Hylander wrote:Thucydides is a long narrative of "ignorant armies clashing by night".

. . . the world, which seems
To lie before us like a land of dreams,
So various, so beautiful, so new,
Hath really neither joy, nor love, nor light,
Nor certitude, nor peace, nor help for pain;
And we are here as on a darkling plain
Swept with confused alarms of struggle and flight,
Where ignorant armies clash by night.

...If you are not already an extreme pessimist, you will lose all illusions about the inherent goodness of human beings and the possibility of influencing the course of events for the better after you read this book. You will be sadder but you will be wiser.

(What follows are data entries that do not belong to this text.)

* ZrAgSb (Pnma): PET-OMat-S (machine-learned potential) lowest optical phonon at the zone centre (negative if imaginary) 42.17 cm⁻¹
* Ti₂W₃Ni (C2), at 8 GPa: GGA-PBEsol volume 14.6 Å³ per atom
* TaRhCoPt (Pmmm), -0.5% uniaxial strain along [001]: GGA-PBEsol longest distance from Ta to its first shell of neighbours 2.713 Å, mean transverse strain 0.165 %
* Ba₃Au₂Zn₂P₄ (P3̄m1), -2% biaxial strain in the (0001) plane: GGA-PBEsol (remark: doubtful) energy relative to the unstrained cell 7.560 meV/atom
* Nb₂Mo₃Se₁₀ (Cm): r²SCAN+D3(BJ) lattice constant a 12.95 Å, lattice constant b 3.366 Å, lattice constant c 15.03 Å, density 6.678 g/cm³, mean distance to the nearest neighbour 2.542 Å, β of the conventional cell 106.4 °
* Ti₃NbC₂N₂ (R3̄m): r²SCAN volume 10.1 Å³ per atom
* AgCu₂Sn₄ (C2/m): r²SCAN+SOC (remark: doubtful: it includes the strain energy of another functional's geometry) energy of formation 0.10 eV per atom
* CsLiTeBr₄Cl₂ (C2): GGA-PBEsol (remark: doubtful) hole mass (harmonic mean over directions) 5.491 m_e
* Ag4SiGeS6 (Cm), at 6 GPa: HSE computed smallest direct gap 2.346 eV
* Nb₃MoRu₂ (P4/mmm): revTPSS (remark: doubtful: it includes the strain energy of another functional's geometry) energy of formation -0.17 eV per atom
* VZr₄S₆Se₄ (P3m1): HSE density of states within about 0.4 eV of the Fermi level 0.118 states/eV per atom, spin polarisation near the Fermi level 67.80 %, largest spin moment on one atom 1.767 μB
* TiMoSe2Te2 (C2/m): LDA density of states within about 0.4 eV of the Fermi level 0.711 states/eV per atom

RandyGibbons wrote:Which view takes me back to Hobbes's translation ...
For those of you in Rio Linda:
Hobbes wrote:...and the life of man...nasty, brutish and short.
Woody Allen wrote:--Boy, the food in this place is really terrible.
--Yeah, I know. And such small portions.
κακὸς μὲν ὁ τῶν ἀνθρώπων βίος, βραδὺς δέ.
Mathew Arnold wrote:Where ignorant armies clash by night.
ἀνθρώπων πολεμούντων, ἡ νὺξ στρατηγός ἐστιν.
οὐ μανθάνω γράφειν, ἀλλὰ γράφω τοῦ μαθεῖν.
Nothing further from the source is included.